** PROBLEM STATEMENT **
In the entries below, filter for the word "spins" and copy every matching line.

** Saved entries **
━━━━━━━━━━━━━━━━━━━━

{"compound": "ordered Sn0.25Ge0.75Se", "space_group": "Pm, No. 6", "system": "uniaxial strain ε = -1.2% along [010]", "method": "rev-vdW-DF2", "average volume per atom [Å³/atom]": 24.5}
{"compound": "Ti3Al5", "space_group": "P4/mmm, No. 123", "method": "PET-OMAD-S (machine-learned potential)", "average volume per atom [Å³/atom]": 15.6}
{"compound": "ordered W0.75Mo0.25S0.25Se1.75", "space_group": "P3m1, No. 156", "method": "GFN1-xTB (tight binding)", "average volume per atom [Å³/atom]": 18.7}
{"compound": "ordered NiGe0.5Si0.5", "space_group": "P21/m, No. 11", "system": "-2.4% equibiaxial strain in (001)", "method": "MACE-MPA-0 (machine-learned potential)", "average volume per atom [Å³/atom]": 12.6}
{"compound": "Al2NP", "space_group": "R3m", "system": "+1.5% biaxial strain in the (0001) plane", "method": "MACE-MPA-0 (machine-learned potential)", "average volume per atom [Å³/atom]": 15.5}
{"compound": "Ni3B", "space_group": "R-3c, No. 167", "method": "PBE", "average volume per atom [Å³/atom]": 10.1, "observed": "Ni3B (Pnma): volume = 9.48 Å³/atom (293 K, diffraction)"}
{"compound": "Co2Ni3Si10", "space_group": "R-3m, No. 166", "system": "-1.6% equibiaxial strain in (0001)", "method": "MACE-MPA-0 (machine-learned potential)", "average volume per atom [Å³/atom]": 13.0}
{"compound": "AlAsO4", "space_group": "I-4", "method": "PBEsol", "average volume per atom [Å³/atom]": 16.5, "observed": "AlAsO4 (P3121): volume = 13.68 Å³/atom (diffraction)"}
{"compound": "rocksalt MgSe", "space_group": "Fm-3m, No. 225", "method": "rSCAN", "average volume per atom [Å³/atom]": 20.3}
{"compound": "WCrB8", "space_group": "C2/m, No. 12", "system": "-4.5% equibiaxial strain in (100)", "method": "PBE", "average volume per atom [Å³/atom]": 7.5}
{"compound": "WS3", "space_group": "P4/nmm, No. 129", "system": "under 1.5 GPa", "method": "PBE+D3(BJ)", "average volume per atom [Å³/atom]": 26.9}
{"compound": "AlB2-type CrB2", "method": "PET-OMat-S (machine-learned potential)", "average volume per atom [Å³/atom]": 7.6, "observed": "volume = 7.82 Å³/atom (diffraction)"}
{"compound": "L12 TaIr3", "method": "PBEsol", "average volume per atom [Å³/atom]": 14.6, "observed": "volume = 14.70 Å³/atom (diffraction)"}
{"compound": "rocksalt CdTe", "method": "optB88-vdW", "average volume per atom [Å³/atom]": 28.7, "observed": "CdTe (F-43m): volume = 34.01 Å³/atom (diffraction)"}
{"compound": "ZrGeO4", "space_group": "Pmn21", "method": "MACE-MPA-0+D3(BJ) (machine-learned potential)", "average volume per atom [Å³/atom]": 11.3, "observed": "ZrGeO4 (I41/a): volume = 10.41 Å³/atom (diffraction)"}
{"compound": "NdCoB2", "space_group": "Pmn21", "method": "PET-OMat-S (machine-learned potential)", "average volume per atom [Å³/atom]": 13.0}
Task: estimate the r2SCAN result for Ni<sub>2</sub>CuAl<sub>2</sub> in P3m1.
Answer: mean atomic volume 13.1 A^3/atom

According to DFT-r2SCAN, cobalt-iron-chromium-boron glass (43 at.% Co, 27 at.% Fe, 8 at.% Cr and 22 at.% B) (remark: a learned potential made the glass) has a mass density ρ<sub>m</sub> of 7.721 g/cc, an average number of nearest neighbors per atom of 12.2, an average bond length of 2.432 Å and a formation energy per atom of 0.0398 eV atom⁻¹. According to r2SCAN with HSE06's shift, amorphous Hf<sub>29.6</sub>Lu<sub>4.4</sub>O<sub>65.9</sub> (remark: a learned potential made the glass) has a computed Tauc gap of 5.44 eV and a n (λ = 633 nm) of 2.083. According to r2SCAN+rVV10, amorphous Ti50La41Hf9 oxide (remark: a learned potential made the glass) has a mass density ρ<sub>m</sub> of 5.483 g/cc, a tensile modulus of 96.7 GPa, an average coordination number of the cations of 6.32, an average bond length of 2.223 Å and a formation energy per atom of -3.59 eV atom⁻¹. According to DFT-r2SCAN, Ca<sub>7</sub>Mg<sub>3</sub> glass (remark: a learned potential made the glass) has a mass density ρ<sub>m</sub> of 1.593 g/cc, an average number of nearest neighbors per atom of 12.3, an average bond length of 3.726 Å and a formation energy per atom of 0.0233 eV atom⁻¹. At the DFT-r2SCAN level, amorphous Ge27Te51Se22 (remark: a learned potential made the glass) shows a static relative permittivity ε<sub>r</sub> of 18.2. According to r2SCAN+rVV10, amorphous Ti<sub>28.5</sub>Al<sub>5.8</sub>O<sub>65.7</sub> (remark: a learned potential made the glass) has a mass density ρ<sub>m</sub> of 3.829 g/cc, a tensile modulus of 135 GPa, an average coordination number of the cations of 5.52, an average bond length of 1.925 Å and a formation energy per atom of -3.28 eV atom⁻¹. At the r2SCAN with HSE06's shift level, amorphous germanium-tellurium-selenium (5 at.% Ge, 32 at.% Te and 63 at.% Se) (remark: a learned potential made the glass) shows a n (λ = 1550 nm) of 3.436. At the DFT-r2SCAN level, amorphous Si<sub>24.3</sub>B<sub>8.7</sub>Zr<sub>1.7</sub>O<sub>65.2</sub> (remark: a learned potential made the glass) shows a static relative permittivity ε<sub>r</sub> of 3.97.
Sn7S2Se2Te3 in R-3m, biaxially strained by +2.4% in the (0001) plane by r2SCAN meta-GGA => computed band gap 0.0 eV
σ-Ta2Al in P42/mnm, uniaxial strain ε = -0.5% along [100] by r2SCAN meta-GGA => volume 17 Å³/atom
Ni3Pt2Ga in Cmmm, keeping the Ni3Cu2Ga lattice by r2SCAN meta-GGA => density of states within about 0.2 eV of the Fermi level 0.769 states/eV per atom
MnPt2Pd8 in C2/m, spins ferromagnetic by GGA-PBEsol => longitudinal speed of sound in a polycrystal 4.721 km/s, transverse speed of sound in a polycrystal 2.245 km/s, elastic Debye temperature 308.1 K
Zr3Bi2As in Cmcm by GGA-PBEsol => bulk modulus 107 GPa
C14H4S12 in P-1, under 4 GPa pressure by r²SCAN+rVV10 => computed band gap 0.8 eV
CdCu2O3 in Pmmn, on the lattice of SrCu2O3 by GGA-PBEsol => computed band gap 0.0 eV
VSnO4 in I41md, parallel spins by HSE06 hybrid DFT => net magnetic moment 0.2 μB/atom
TaIrCu4 in F-43m by HSE06 hybrid DFT (remark: without LO-TO splitting) => highest zone-center phonon frequency 389 cm-1
Hf2VS2Se4 in P-3m1, uniaxial strain ε = -1.6% along [0001] by PBEsol+DMFT => computed band gap 0.0 eV
Ta6O in C2/m, under 9 GPa pressure by PET-MAD-S 1.6 (machine-learned potential) => volume 16 Å³/atom
ordered Cd0.75Hg0.25S0.5Te0.5 in Pm by LMBJ => mean electron effective mass 0.15 m_e
Ti2Nb2Ge3 in R-3m by GGA-PBEsol => volume 18 Å³/atom
ordered PbS0.2Te0.8 in R-3m, biaxially strained by +2.25% in the (11-20) plane by GFN1-xTB (tight binding) => volume 29 Å³/atom
FeNi6Ge in P4/mmm by GGA-PBEsol => volume 11 Å³/atom
Al7P4Sb3 in R3m by GGA-PBEsol => formation energy -0.3 eV/atom
Np2Pt2Tl in P4/mbm by DFT-LDA (remark: not the ground state) => density of states within about 0.2 eV of the Fermi level 3.363 states/eV per atom, spin polarisation near the Fermi level 81.09 %, largest spin moment on one atom 3.226 μB
Mg3VNi4 in R-3m, -2.4% uniaxial strain along [11-20], other dimensions held by GGA-PBEsol => density of states within about 0.2 eV of the Fermi level 0.795 states/eV per atom, energy relative to the unstrained cell 5.098 meV/atom, uniaxial stress, positive in tension -5.253 GPa
Co10CuRu in Cm by GGA-PBEsol => net magnetic moment 1.3 μB/atom
YCuS2 in P3m1 by GGA-PBEsol => bulk modulus 86 GPa
Ni2Mo3O8 in P63mc, uniaxial strain ε = +2% along [0001] by r2SCAN meta-GGA (remark: doubtful: a label or description may not fit the structure that was computed) => net magnetic moment 0.3 μB/atom
RhCo2Ni in Pmm2, biaxially strained by -0.75% in the (001) plane by PBEsol+DMFT => computed band gap 0.0 eV
Zr2NbMo3 in R-3m by HSE06 hybrid DFT => formation energy -0.1 eV/atom
Zn8SeTe7 in Pmm2 by HISS => volume 28 Å³/atom
ordered Hf0.5Zr0.5S2 in P-3m1 by r²SCAN+D3(BJ) (remark: doubtful) => hole mass (harmonic mean over directions) 0.791 m_e
CuGeNS in R3m by SCAN => volume 20 Å³/atom
Tl2SCl4Br2 in I4/mmm by DFT-LDA => mean electron effective mass 0.37 m_e
Au4Cu3Hg in I4/mmm, keeping the Au4Cu3Zn lattice by HSE06 hybrid DFT => density of states within about 0.2 eV of the Fermi level 0.238 states/eV per atom
CdPd2Ag in Fm-3m by HSE06 hybrid DFT => computed band gap 0.0 eV
KAuCdTe2 in P2/c by HSE06 hybrid DFT => computed band gap 2.4 eV
Pt8Sn in I4/mmm by PET-OMat-S (machine-learned potential) (remark: without LO-TO splitting) => highest zone-center phonon frequency 166 cm-1
BiS in P-3m1 by optB88-vdW => computed band gap 0.0 eV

First-principles data

[DSH] TlOBr [Pmmn]: calculated Eg^dir = 2.299 eV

Calculated properties

compound; space group; case; observed; functional; remark; result
ordered Rb0.5K0.5CaSb; P4mm, no. 99; -; -; GGA-PBEsol; -; conduction-band effective mass 0.64 m0
strontium lanthanum indium nitride (SrLa2InN); P2/m, no. 10; Ge_In defect, 1 out of 6; -; vdW-DF3-opt1; -; electronic DOS in a window of about ±0.4 eV centered on the Fermi energy 0.559 states/eV per atom
tetragonal Rb2KInF6; -; Si_In defect, 1 out of 4; -; HSE; doubtful: it includes the strain energy of another functional's geometry; substitution energy E_sub -0.37 eV
intermetallic LaIr2PdAl4; R-3m, no. 166; (10-10) surface plane, 3.7 Å slab; -; r²SCAN+SOC; -; work function Φ 3.77 eV
tantalum niobium chromium nitride (TaNb2CrN2); P4/nmm, no. 129; (100) surface plane, 9.2 Å slab; -; HSE; -; computed E_gap 0.00 eV
Hf3Zr2CN4; C2/m, no. 12; neutral V_Hf defect (site 1 of 2), 30 atoms per supercell, pure elements as reference; -; HSE; doubtful: it includes the strain energy of another functional's geometry; energy of formation 2.46 eV
intermetallic LaCu5; F-43m, no. 216; neutral V_Cu defect (6-fold site), 24-atom supercell; -; r²SCAN; -; electronic DOS in a window of about ±0.4 eV centered on the Fermi energy 0.459 states/eV per atom
MgHgBeS3; P3m1; (11-20) surface, 3.9 Å film; -; GGA-PBEsol; -; ionization energy 5.95 eV
Zr4CuC2N; R-3m, no. 166; neutral V_Cu defect, 32 atoms per supercell, pure elements as reference; -; GGA-PBEsol; -; energy of formation 0.67 eV
intermetallic Ti3IrRh2; P4/mmm, no. 123; -; -; r²SCAN+D3(BJ); -; ΔHf -0.86 eV per atom
Ca4La2As3O2; I4/mmm; neutral H interstitial, 44-atom cell, from the pure elements; -; GGA-PBEsol; -; energy of formation -0.71 eV
Ca2IrPt3Si4; P-4m2; -; -; HISS; -; electronic DOS in a window of about ±0.4 eV centered on the Fermi energy 0.248 states/eV per atom
BaSrPd2Te2; Pc; -; -; MACE-MPA-0 (machine-learned potential); -; "Hill shear modulus 20.14 GPa; polycrystalline Young's modulus (Hill) 52.89 GPa; frequency of the highest optical mode at Γ in the computed cell 150.8 cm^-1; ΔH_mix relative to BaPdTe (I41md) and SrPdTe (I41md) 5.830 meV/atom; Poisson's ratio from the Hill-averaged bulk and shear moduli 0.313; longitudinal wave speed cL in a polycrystal 3.371 km s⁻¹"
intermetallic CoPt2Cu4; Immm, no. 71; (010) surface plane, 9.0 Å slab; -; r²SCAN; -; "mean nearest-neighbor separation 2.518 Å; slab thickness d between the centres of the outermost atoms 7.290 Å; shortest interatomic distance 2.436 Å"
NbPtCu; P-6m2; (11-20) surface, 6.5 Å film; -; GGA-PBEsol; -; work function Φ 4.87 eV
Mg2Au4CuSn; R-3m; (10-10) surface, 5.3 Å film; -; r²SCAN; -; "mean nearest-neighbor separation 2.685 Å; slab thickness d between the centres of the outermost atoms 5.185 Å; shortest interatomic distance 2.567 Å"
Pb4S3Se; Fmm2; neutral Se vacancy, 32-atom cell; -; r²SCAN; -; "average nearest-neighbor outward relaxation at the defect site -0.116 Å; maximum host-atom displacement 0.141 Å"
Sb3AsSe6; P21/m, no. 11; nanosheet, layer number N = 1; -; r²SCAN+D4; -; EA 4.30 eV
α-PbO2; Pbcn, no. 60; Cl_O defect, 1 out of 16; -; MACE-MPA-0 (machine-learned potential); -; substitution energy E_sub 0.72 eV
intermetallic Ag3Cu4; R3, no. 146; -; -; GGA-PBEsol; -; electronic DOS in a window of about ±0.4 eV centered on the Fermi energy 0.289 states/eV per atom
KIrTeSe; C2/m, no. 12; -; -; GGA-PBEsol; doubtful; conduction-band effective mass 0.27 m0
intermetallic Cr2Pd3Pt5; Pm, no. 6; -; -; vdW-DF2; not the ground state; computed E_gap 0.00 eV
W2Ni3IrCo2; Pm; -; -; HSE; doubtful: the cells may be in different spin or electronic states, so their differences needn't come from the stated change; average volume per atom 11.9 Å^3/atom
mercury oxide (HgO); C2/c, no. 15; -; HgO (montroydite, Pnma): band gap = 1.9 eV; PBEsol+D3; -; computed E_gap 1.04 eV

Computed values

HSE06 on r²SCAN geometries gives the silicon recoil atom in ordered Si₀.₅Ge₀.₅ (No. 216) (E_PKA = 9.95 eV, single run, coordination 4 Ge, 144-atom box, 0 K, recoil angle ≈3° to [-1-1-1] and 68° to a PKA-to-neighbor bond vector, impact parameter b = 2.1 Å for Ge 4.1 Å ahead) (remark: not checked against measurements) a stored defect energy after relaxation of 7.22 eV. r²SCAN molecular dynamics predicts that the oxygen recoil atom in Al₂O₃ (α-Al2O3 structure type, 4 coordinating Al atoms, supercell of 190 atoms at 0 K, momentum imparted along [0.96 -1 0.04 0.74], 29° from the vector to a coordinating atom, O atom 2.6 Å ahead lying 0.8 Å off the recoil line) (remark: not checked against measurements) has an E_stored (relaxed defects, E_PKA = 46.9 eV) of 11.25 eV and an E_stored (relaxed defects, E_PKA = 51.4 eV) of 11.68 eV. r²SCAN molecular dynamics predicts that the silicon recoil atom in SiC (No. 186) (4H structure, one of the nonequivalent lattice sites, 4-fold coordinated by C, 192-atom simulation cell, T = 0 K, initial velocity along [0 1 -1 0.21] at 68° to a nearest-neighbor direction, aimed 1.7 Å wide of the Si atom 2.6 Å ahead) (remark: not checked against measurements) has an E_stored (relaxed defects, E_PKA = 24.8 eV) of 14.27 eV.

DFT results

Cl at the Σ9 (111)/(-1-15)[1-10] asymmetric tilt grain boundary in fcc Cu, substituting for Cu, 3.01 solute atoms per nm² by DFT-r2SCAN (remark: a lower structure may exist; the solute changed the boundary's structure) → nearest-neighbour Cl–Cu spacing (minimum) 2.32 Å, nearest-neighbor Cl-Cl distance (shortest) 2.53 Å, q_Bader(Cl solute) -0.50 e, grain boundary expansion relative to the clean boundary, measured along the boundary normal 0.32 Å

Formula	System	Theory	Remark	Core-level C 1s binding-energy shift (relative to C bonded to 3 H and Ga in gaseous GaMe3) [eV]	Initial-state part of the C 1s shift (relative to C bonded to 3 H and Ga in gaseous GaMe3) [eV]	Final-state (screening) part of the C 1s shift (relative to C bonded to 3 H and Ga in gaseous GaMe3) [eV]
hydroxyl-covered (0001) face of alpha-Al2O3 bearing 15.3 bridged OH groups per square nanometre	C atom (in C2H6Ga; bonded to 3 H and Ga; one of 2 alike) of the adsorbed product of the step O-H* + GaMe3 → O-GaMe2* + CH4, coverage = 0.73/nm2	r2SCAN ΔSCF on r2SCAN+rVV10 geometries	not checked against measurements; the product may have lower forms	-1.36	-0.46	-0.90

First-principles data

crystal & space group & theory & result & experiment \\
\hline
Pd2Hg & I4/mmm & DFT (r2SCAN) & ρ 13.71 g/cm³; E_hull (compound itself excluded from the hull) 29 meV/atom; E_coh per atom 3.06 eV atom⁻¹; N(E_F) 0.35 per eV per atom & - \\
KTh2Se6 & I4/mmm & r2SCAN+rVV10 & ρ 6.69 g/cm³; E_hull (compound itself excluded from the hull) 161 meV/atom; E_coh per atom 4.85 eV atom⁻¹; N(E_F) 0.27 per eV per atom & - \\
Hf7Zn & Cmm2 & DFT (r2SCAN) & ρ 12.78 g/cm³; E_coh per atom 5.74 eV atom⁻¹; N(E_F) 0.758 per eV per atom & - \\
Ba2O(O2) & P4mm & DFT (r2SCAN) & ρ 5.54 g/cm³; E_hull (compound itself excluded from the hull) 15 meV/atom; E_coh per atom 4.86 eV atom⁻¹ & - \\
PdAl & P213 & DFT (r2SCAN) & ρ 7.70 g/cm³; E_coh per atom 4.77 eV atom⁻¹; N(E_F) 0.255 per eV per atom & PdAl (rhombohedral, R-3): density = 7.75 g/cm³ (298 K, X-ray density, X-ray diffraction) \\
SrLaAl4 & R-3m & DFT (PBEsol) & ρ 4.15 g/cm³; N(E_F) 0.48 per eV per atom & - \\
NaAs3O4Cl2 & P1 & r2SCAN+rVV10 & ρ 3.82 g/cm³; E_hull (compound itself excluded from the hull) 45 meV/atom; E_coh per atom 3.81 eV atom⁻¹ & - \\
Nd4Cu3Sb4As4 & P-42m & DFT (r2SCAN) & ρ 7.41 g/cm³; E_hull (compound itself excluded from the hull) 52 meV/atom; N(E_F) 0.30 per eV per atom & - \\
Li3BiTe3 & R-3 & r2SCAN+rVV10 & ρ 5.07 g/cm³; E_hull (compound itself excluded from the hull) 69 meV/atom; E_coh per atom 2.92 eV atom⁻¹ & - \\
LiBaGe2 & Pnma & DFT (r2SCAN) & ρ 4.71 g/cm³; E_hull (compound itself excluded from the hull) 24 meV/atom; E_coh per atom 3.44 eV atom⁻¹; N(E_F) 0.50 per eV per atom & - \\
Sn2S3 & R-3 & r2SCAN+rVV10 & ρ 4.43 g/cm³; E_coh per atom 3.65 eV atom⁻¹ & Sn2S3 (ottemannite, Pnma): density = 4.806 g/cm³ (calculated from X-ray cell) \\
PdF4 & Fdd2 & DFT (r2SCAN) & ρ 4.84 g/cm³; E_hull (compound itself excluded from the hull) -104 meV/atom; E_coh per atom 2.89 eV atom⁻¹ & - \\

Computed values

Within r²SCAN, cobalt cadmium chromium oxide (CoCdCr4O8) in F-43m (remark: not the ground state) is found to have a magnetic moment per atom of 1.07 μ_B/atom.
CdNaO2 in P4/mmm was studied in PBEsol, where its K_0 equals 102 GPa.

━━━━━━━━━━━━━━━━━━━━

** ANSWER AREA **
MnPt2Pd8 in C2/m, spins ferromagnetic by GGA-PBEsol => longitudinal speed of sound in a polycrystal 4.721 km/s, transverse speed of sound in a polycrystal 2.245 km/s, elastic Debye temperature 308.1 K
VSnO4 in I41md, parallel spins by HSE06 hybrid DFT => net magnetic moment 0.2 μB/atom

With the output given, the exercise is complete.